Data analytics plays a significant role to organizational managers and strategic thinkers because it provides insights that help in making profitable well-informed decisions. It also helps other stakeholders of an organization such as shareholders and investors before making decisions on where to invest their money. In this case study, Triss Merigold is an investor and she is interested in investing in Peer-to-Peer lending loans but she is stranded whether this is the best decision. Therefore, the study will go through Loan Club Investment Report and draw insights to help Triss make well-informed decisions.
- Decide on which loan listing is highly profitable and invest in it, for instance, loans that have high fully paid percentage status.
- Deciding which loans are less or more likely to default before making an investment strategy. For instance, deciding to invest in loans that have minimum default rate percentage status.
- Deciding on the most effective and efficient data to use for analysis.
- Calculating loans default status percentages as well as fully paid percentages and deciding on which loan to invest in based on the calculations.
- The objective of deciding and investing in a highly profitable loan is to ensure that Triss investment is profitable or has higher chances of being profitable.
- The objective of making decisions based on the default rate status is to enable Triss invest in a loan that has the least default rate status which will increase the chances of making returns and profits.
- Making decision on a data set to use is a significant aspect because the data set with the reliable and valid results will be very helpful in making well-informed investment decision to Triss.
- Determining loan default status and fully paid status is objectively meant to help Triss know which loan has high fully paid status and low default status and invest in it.
- In all of the above instances, the primary objective is to ensure that the loan that Triss will select to invest in has higher probability of being profitable and successful.
- Better decisions will be known when the loan chosen has low default rate and high full paid rate while bad decisions will be known when the loan chosen has high default rate and low fully paid rate status.
- Past data is significantly important in this case study because the historical data will enable Triss to determine trends and patterns of each loan listing in the Loan Club Inc. (Coleman et al., 2016, pp. 2151-2164). The historical data will enable her to know which loan has a positive trend and positive past features so that she can invest in that particular loan.
- Additionally, from the historical data we can make predictions on the most future promising loan for Triss to invest in.
How Triss will use past data to make decisions
- Performing descriptive analytics of loan features such as default rate, fully paid rate, expiry, charged-off, current and late to get a summary understanding of each loan listing and decide which one has positive features (Cao et al., 2017, pp. 4546-4554).
- Performing exploratory analysis to graphical visualize the data using for instance, line graphs, scatter plots to determine trends of the various loan listings in terms of profitability.

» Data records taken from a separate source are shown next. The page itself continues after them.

Na 7.223 -16.417 0.933
Na 0.011 -16.426 1.708
Na -0.013 -12.275 1.834
Na 7.127 -12.339 1.806
Na 7.121 -8.214 1.833
Na -0.014 -4.149 1.833
Na 0.107 -8.212 2.026
P 5.195 -10.317 2.914
P 5.196 -6.108 2.914
Mg 2.438 -18.591 2.974
Mg 2.438 -14.257 2.973
Al 2.743 -10.252 3.044
P -1.988 -10.039 3.006
P -1.989 -6.385 3.006
Al 2.744 -6.173 3.044
Al 9.862 -18.508 3.066
Al 9.863 -14.337 3.067
P 5.116 -18.211 3.196
P 5.117 -14.637 3.195
Mg 6.722 -16.425 3.786
P 1.807 -16.424 4.074
P 9.13 -16.422 4.09
Si -2.798 -8.212 4.083
P 2.037 -8.212 4.072
Mg 4.552 -20.494 4.22
Mg 4.552 -12.354 4.219
Mg -2.567 -12.23 4.195
Mg 4.666 -8.212 4.169
P 9.095 -20.373 4.32
Si 4.076 -16.423 4.337
P 9.097 -12.473 4.321
P 1.943 -12.133 4.281
Na -0.03 -10.207 5.219
Na -0.031 -6.219 5.216
Na 7.178 -22.552 5.409
Na -0.034 -14.228 5.378
Na 7.179 -10.295 5.409
Na 7.185 -18.93 5.69
Na 7.185 -13.916 5.689
P -2.013 -8.211 6.23
Mg 2.255 -16.423 6.505
Mg -4.652 -8.213 6.513
Mg 2.732 -8.212 6.493
P -1.986 -12.41 6.642
Al 2.645 -12.257 6.567
P 5.119 -20.637 6.66
P 5.118 -12.208 6.659
P 5.289 -8.213 6.654
P 1.864 -14.226 7.627
Mg -2.671 -10.205 7.709
Mg 4.38 -18.505 7.769
Mg 4.378 -14.34 7.769
P 2.078 -10.303 7.834
Al 4.562 -10.2 7.793
Na -0.002 -12.295 8.896
Mg 2.513 -18.582 10.08
Mg 2.511 -14.264 10.08
P 2.033 -16.423 11.204

Mg in place of one P atom (Al12Mg19Na16P31Si2, charge +5), loosely relaxed in r2SCAN:
80
Lattice="-7.1277 -8.2108 7.0897 7.1277 -8.2108 -7.0897 7.1491 -8.2108 7.136" pbc="T T T"
Na 7.109 -8.211 -5.393
P 5.191 -10.318 -4.159
P 5.19 -6.103 -4.158
Mg 4.557 -12.396 -2.869
Mg 4.738 -8.211 -2.897
P 9.064 -12.54 -2.78
Na 7.063 -10.489 -1.673
Al 9.789 -12.403 -0.513
Al 2.704 -12.265 -0.489
Mg 2.66 -8.212 -0.53
Al 2.702 -4.157 -0.489
P 5.147 -12.216 -0.426
P 5.289 -8.211 -0.434
P 1.859 -14.208 0.549
P 9.045 -10.404 0.539
P 1.858 -2.213 0.549
Mg 4.428 -14.405 0.554
Al 11.721 -14.449 0.717
Al 4.564 -10.211 0.675
Al 4.563 -6.211 0.674
P 2.064 -6.119 0.749
Na 7.258 -16.415 0.82
P 9.232 -14.339 0.763
P 2.065 -10.303 0.75
Na 7.159 -12.335 1.803
Na -0.023 -12.231 1.848
Na -0.023 -4.191 1.846
Na 7.106 -8.211 1.895
Na 0.112 -8.21 2.066
P 5.211 -10.32 2.932
P 5.21 -6.103 2.931
Mg 2.322 -18.716 2.955
Mg 2.322 -14.129 2.956
Al 9.896 -18.506 3.078
Al 9.894 -14.338 3.078
Al 2.757 -10.223 3.054
P -1.978 -10.033 3.086
P -1.978 -6.388 3.087
Al 2.756 -6.199 3.053
P 5.171 -18.223 3.168
P 5.177 -14.625 3.17
Si 4.016 -16.422 3.599
Mg 6.839 -16.429 3.68
P 1.913 -16.423 4.019
P 9.191 -16.423 4.112
Si -2.835 -8.21 4.118
P 2.044 -8.211 4.099
Mg 4.524 -20.53 4.238
Mg 4.525 -12.316 4.237
Mg -2.572 -12.236 4.22
Mg 4.682 -8.211 4.19
P 9.094 -20.352 4.334
P 9.093 -12.491 4.334
P 1.937 -12.093 4.309
Na -0.027 -10.193 5.246
Na -0.027 -6.228 5.245
Na 7.166 -22.545 5.41
Na -0.065 -14.143 5.418
Na 7.165 -10.298 5.41
Na 7.242 -18.926 5.768
Na 7.237 -13.92 5.763
P -2.044 -8.21 6.26
Mg 2.144 -16.421 6.535
Mg -4.69 -8.211 6.54
Mg 2.773 -8.211 6.505
Al 2.661 -12.229 6.577
P 5.144 -20.653 6.653
P -1.982 -12.417 6.662
P 5.144 -12.189 6.653
P 5.32 -8.211 6.663
P 1.917 -14.228 7.629
Mg -2.7 -10.228 7.641
Al 4.593 -10.183 7.806
Mg 4.382 -18.7 7.95
Mg 4.382 -14.142 7.95
P 2.103 -10.293 7.852
Na 0.03 -12.297 8.892
Mg 2.473 -18.575 10.139
Mg 2.473 -14.267 10.139
P 2.004 -16.421 11.236

Mg in place of one P atom (Al12Mg19Na16P31Si2, charge -3), loosely relaxed in r2SCAN:
80
Lattice="-7.1277 -8.2108 7.0897 7.1277 -8.2108 -7.0897 7.1491 -8.2108 7.136" pbc="T T T"
P 5.175 -10.287 -4.217
P 5.175 -6.135 -4.216
Mg 4.568 -12.348 -2.907
Mg 4.554 -8.211 -2.904
P 9.08 -12.481 -2.806
Na 7.205 -10.21 -1.714
Mg 2.142 -8.211 -0.601
Al 2.693 -12.258 -0.532
Al 9.803 -12.347 -0.493
P 5.146 -12.136 -0.503
P 5.148 -8.211 -0.46
Al 2.693 -4.164 -0.532
Mg 4.493 -14.365 0.526
P 1.868 -14.218 0.488
P 8.974 -10.425 0.549
P 1.868 -2.204 0.488
Al 11.667 -14.45 0.655
P 9.183 -14.333 0.721
Al 4.512 -10.186 0.663
Al 4.512 -6.236 0.663
P 2.091 -10.352 0.773
P 2.091 -6.07 0.773
Na -0.009 -12.237 1.742
Na -0.009 -4.185 1.742
Na 0.043 -16.422 1.804
Na 7.087 -12.37 1.767
Na 7.106 -16.422 1.872
Na -0.016 -8.211 1.973
Mg 2.574 -18.542 2.923
P 5.162 -18.325 2.931
P 5.163 -14.519 2.931
Mg 2.574 -14.302 2.923
P 5.22 -10.298 2.928
P 5.22 -6.124 2.928
Al 9.876 -18.451 3.022
Al 9.876 -14.393 3.023
Al 2.771 -10.281 3.059
P -1.99 -10.091 3.119
P -1.99 -6.331 3.12
Al 2.77 -6.14 3.059
P 9.132 -16.422 3.98
P 2.034 -8.211 4.048
P 1.998 -16.422 4.077
Si -2.763 -8.211 4.124
Mg 4.561 -20.434 4.187
Si 4.513 -16.422 4.189
Mg 4.561 -12.41 4.187
Mg -2.56 -12.285 4.182
Mg 4.668 -8.211 4.178
P 9.112 -20.341 4.288
P 9.112 -12.502 4.288
P 1.953 -12.152 4.283
Na 7.087 -18.655 5.168
Na 7.087 -14.188 5.168
Na -0.022 -10.234 5.316
Na -0.022 -6.188 5.316
Na 7.17 -22.516 5.379
Na 0.077 -14.423 5.375
Na 7.17 -10.328 5.378
P -1.975 -8.211 6.256
Mg 5.808 -16.422 6.394
Mg 2.812 -16.422 6.492
Mg -4.618 -8.211 6.493
Mg 2.636 -8.211 6.511
P 5.114 -20.715 6.632
P -1.982 -12.497 6.587
Al 2.675 -12.285 6.596
P 5.114 -12.129 6.632
P 5.276 -8.211 6.651
P 1.847 -14.207 7.639
Mg -2.634 -10.268 7.616
Mg 4.558 -18.446 7.726
Mg 4.558 -14.397 7.726
Al 4.539 -10.182 7.745
P 2.055 -10.3 7.811
Na 0.111 -16.422 8.734
Na -0.04 -12.262 8.857
Mg 2.562 -18.596 10.037
Mg 2.562 -14.248 10.037
P 2.048 -16.422 11.182

Mg in place of one P atom (Al12Mg19Na16P31Si2, charge +2, atomic moments summing to 0.3 μB), relaxed in r2SCAN:
80
Lattice="-7.1277 -8.2108 7.0897 7.1277 -8.2108 -7.0897 7.1491 -8.2108 7.136" pbc="T T T"
Na 7.111 -8.211 -5.445
P 5.132 -10.301 -4.18
P 5.132 -6.121 -4.18
Mg 4.588 -12.406 -2.903
Mg 4.648 -8.211 -2.915
P 9.064 -12.504 -2.803
Na 7.093 -10.377 -1.712
Mg 2.576 -8.211 -0.579
Al 9.791 -12.353 -0.516
Al 2.744 -12.307 -0.511
P 5.175 -12.217 -0.45
P 5.214 -8.211 -0.456
Al 2.744 -4.115 -0.511
P 1.903 -14.23 0.533
P 1.903 -2.192 0.533
Mg 4.512 -14.427 0.642
Al 11.652 -14.429 0.697
P 9.177 -14.307 0.741
P 2.08 -10.339 0.726
Al 4.551 -10.218 0.654
Al 4.551 -6.204 0.655
P 2.079 -6.083 0.726
Na 7.188 -16.422 1.482
Na -0.018 -12.28 1.841
Na 7.16 -12.297 1.81
Na -0.018 -4.142 1.841
Na 0.101 -8.211 1.908
P 5.2 -10.314 2.92
P 5.2 -6.107 2.92
Mg 2.432 -18.602 2.961
Mg 2.432 -14.242 2.961
Al 2.744 -10.258 3.043
P -1.95 -10.043 3.005
P -1.95 -6.379 3.005
Al 2.744 -6.164 3.043
Al 9.84 -18.504 3.066
Al 9.84 -14.34 3.066
P 5.111 -18.183 3.204
P 5.111 -14.661 3.204
P 1.668 -16.422 3.979
P 2.019 -8.211 4.045
P 9.06 -16.422 4.052
Si -2.733 -8.211 4.103
Mg 4.552 -20.469 4.214
Si 3.934 -16.422 4.196
Mg 4.552 -12.375 4.214
Mg -2.54 -12.227 4.187
Mg 4.637 -8.211 4.171
P 9.126 -20.398 4.309
P 9.126 -12.445 4.309
P 1.936 -12.129 4.287
Mg 6.528 -16.422 4.517
Na -0.012 -10.178 5.271
Na -0.012 -6.244 5.271
Na 7.193 -22.584 5.392
Na -0.034 -14.256 5.378
Na 7.193 -10.26 5.392
Na 7.243 -19.051 5.766
Na 7.244 -13.793 5.767
P -1.946 -8.211 6.263
Mg 2.304 -16.422 6.394
Mg -4.581 -8.211 6.511
Mg 2.636 -8.211 6.505
P -1.952 -12.415 6.64
Al 2.663 -12.28 6.573
P 5.229 -8.211 6.649
P 5.119 -20.641 6.661
P 5.119 -12.203 6.661
P 1.925 -18.575 7.601
P 1.925 -14.268 7.601
Mg 4.487 -18.39 7.695
Mg 4.487 -14.453 7.695
Mg -2.615 -10.206 7.732
P 2.05 -10.325 7.831
Al 4.525 -10.204 7.787
Na 0.034 -16.422 8.897
Na 0.032 -12.336 8.9
Mg 2.584 -18.562 10.047
Mg 2.584 -14.281 10.047
P 2.085 -16.422 11.206

Mg in place of one P atom (Al12Mg19Na16P31Si2, charge +4, atomic moments summing to 0.3 μB), loosely relaxed in r2SCAN:
80
Lattice="-7.1277 -8.2108 7.0897 7.1277 -8.2108 -7.0897 7.1491 -8.2108 7.136" pbc="T T T"
Na 7.114 -8.212 -5.394
P 5.167 -10.308 -4.161
P 5.167 -6.114 -4.161
Mg 4.561 -12.395 -2.877
Mg 4.71 -8.211 -2.896
P 9.073 -12.518 -2.791
Na 7.086 -10.436 -1.682
Al 9.789 -12.387 -0.515
Al 2.705 -12.28 -0.492
Mg 2.638 -8.211 -0.532
Al 2.705 -4.142 -0.492
P 5.148 -12.217 -0.435
P 5.252 -8.211 -0.437
P 1.865 -14.218 0.547
P 9.037 -10.394 0.534
P 1.866 -2.203 0.547
Mg 4.445 -14.418 0.581
Al 11.703 -14.444 0.714
P 2.057 -10.315 0.746
Al 4.553 -10.216 0.669
Al 4.553 -6.206 0.669
P 2.056 -6.107 0.746
P 9.218 -14.331 0.755
Na 7.232 -16.419 0.919
Na 7.146 -12.335 1.804
Na 7.136 -8.211 1.836
Na -0.019 -12.26 1.852
Na -0.019 -4.162 1.851
Na 0.118 -8.211 2.058
P 5.21 -10.319 2.926
P 5.21 -6.104 2.926
Mg 2.391 -18.656 2.958
Mg 2.391 -14.188 2.959
Al 9.873 -18.506 3.075
Al 9.874 -14.337 3.075
Al 2.756 -10.239 3.055
P -1.972 -10.039 3.06
P -1.972 -6.382 3.06
Al 2.756 -6.183 3.054
P 5.131 -18.218 3.168
P 5.131 -14.626 3.168
Mg 6.755 -16.423 3.776
P 1.827 -16.422 4.037
Si 4.028 -16.422 3.987
P 9.146 -16.421 4.103
Si -2.811 -8.211 4.105
P 2.048 -8.211 4.088
Mg 4.547 -20.506 4.232
Mg 4.547 -12.338 4.232
Mg -2.566 -12.238 4.212
Mg 4.681 -8.211 4.181
P 9.097 -20.365 4.328
P 9.097 -12.478 4.329
P 1.945 -12.115 4.298
Na -0.015 -10.198 5.246
Na -0.015 -6.223 5.245
Na 7.171 -22.548 5.408
Na -0.042 -14.197 5.408
Na 7.17 -10.296 5.408
Na 7.221 -18.935 5.741
Na 7.221 -13.91 5.739
P -2.02 -8.211 6.246
Mg 2.278 -16.421 6.492
Mg -4.667 -8.211 6.528
Mg 2.747 -8.211 6.503
Al 2.661 -12.245 6.574
P 5.139 -20.65 6.661
P -1.98 -12.416 6.655
P 5.138 -12.194 6.661
P 5.301 -8.211 6.661
P 1.909 -14.238 7.624
Mg -2.683 -10.215 7.67
P 2.09 -10.302 7.845
Al 4.575 -10.189 7.804
Mg 4.396 -18.613 7.876
Mg 4.396 -14.23 7.877
Na 0.018 -12.297 8.893
Mg 2.501 -18.577 10.111
Mg 2.5 -14.267 10.112
P 2.025 -16.422 11.222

- Performing correlation analysis to determine the relationship of the loan features among each other to check if there is presence of multicollinearity. This will help in determining if indeed the loan features are significant at explaining the various loan listings.
- Performing a regression analysis to determine which loan features are significant at predicting a loan as well as the best loan to invest. Also, the regression analysis will enable Triss to have a model for predicting the best loan listing to invest.
Attribute |
Description |
ID |
A unique loan classifier assigned to each loan listing |
Loan_amnt |
A borrower’s loan applied amount |
Funded_amnt |
Amount committed or given to the applied loan. |
Term |
Payment numbers on loan and can be 36 or 60 months |
Int_rate |
Loan’s interest rate |
Grade |
Assigned loan grade |
Emp_length |
Borrower’s years of employment between 0 & 10 |
Home_ownership |
Borrower’s status of home ownership, for instance can be mortgage, rent. |
Annual_Inc |
Borrower’s annual income |
Verification status |
Shows whether the Loan Club verified or not verified the borrower’s income |
Issue_d |
Month on which loan was funded |
Loan status |
Status of the loan currently |
Purpose |
Indicates reason why the loan was requested. |
Zip_code |
Borrower’s address code provided during application of the loan |
Addr_state |
State of the borrower provided during the application |
dti |
This is a ratio that is determined by calculating the monthly debt payments of the borrower on the total debt obligations. |
Delinq_2yrs |
Number of 30+ days past-due delinquency incidences in the credit file of the borrower in the past 2 years. |
Earliest_cr_line |
Month in which earliest reported credit line of the borrower was opened |
Open_acc |
This is total open credit lines in the credit file of the borrower. |
Pub_rec |
Derogatory public records |
Revol_bal |
Total credit revolving balance |
Revol_util |
Credit amount the borrower is using relative to all available revolving credit |
Total_pymnt |
Payment received to date for the total funded amount |
Recoveries |
Post charge off gross recovery |
Last_fico_range_high |
Range of upper boundary of last FICO of the borrower |
Last_fico_range_low |
Range of lower boundary of last FICO of the borrower |
Term, Grade, Emp_length, Home_ownership, Verification_status, Issue_d, loan_status, purpose, zip_code, addr_state, earliest_cr_line.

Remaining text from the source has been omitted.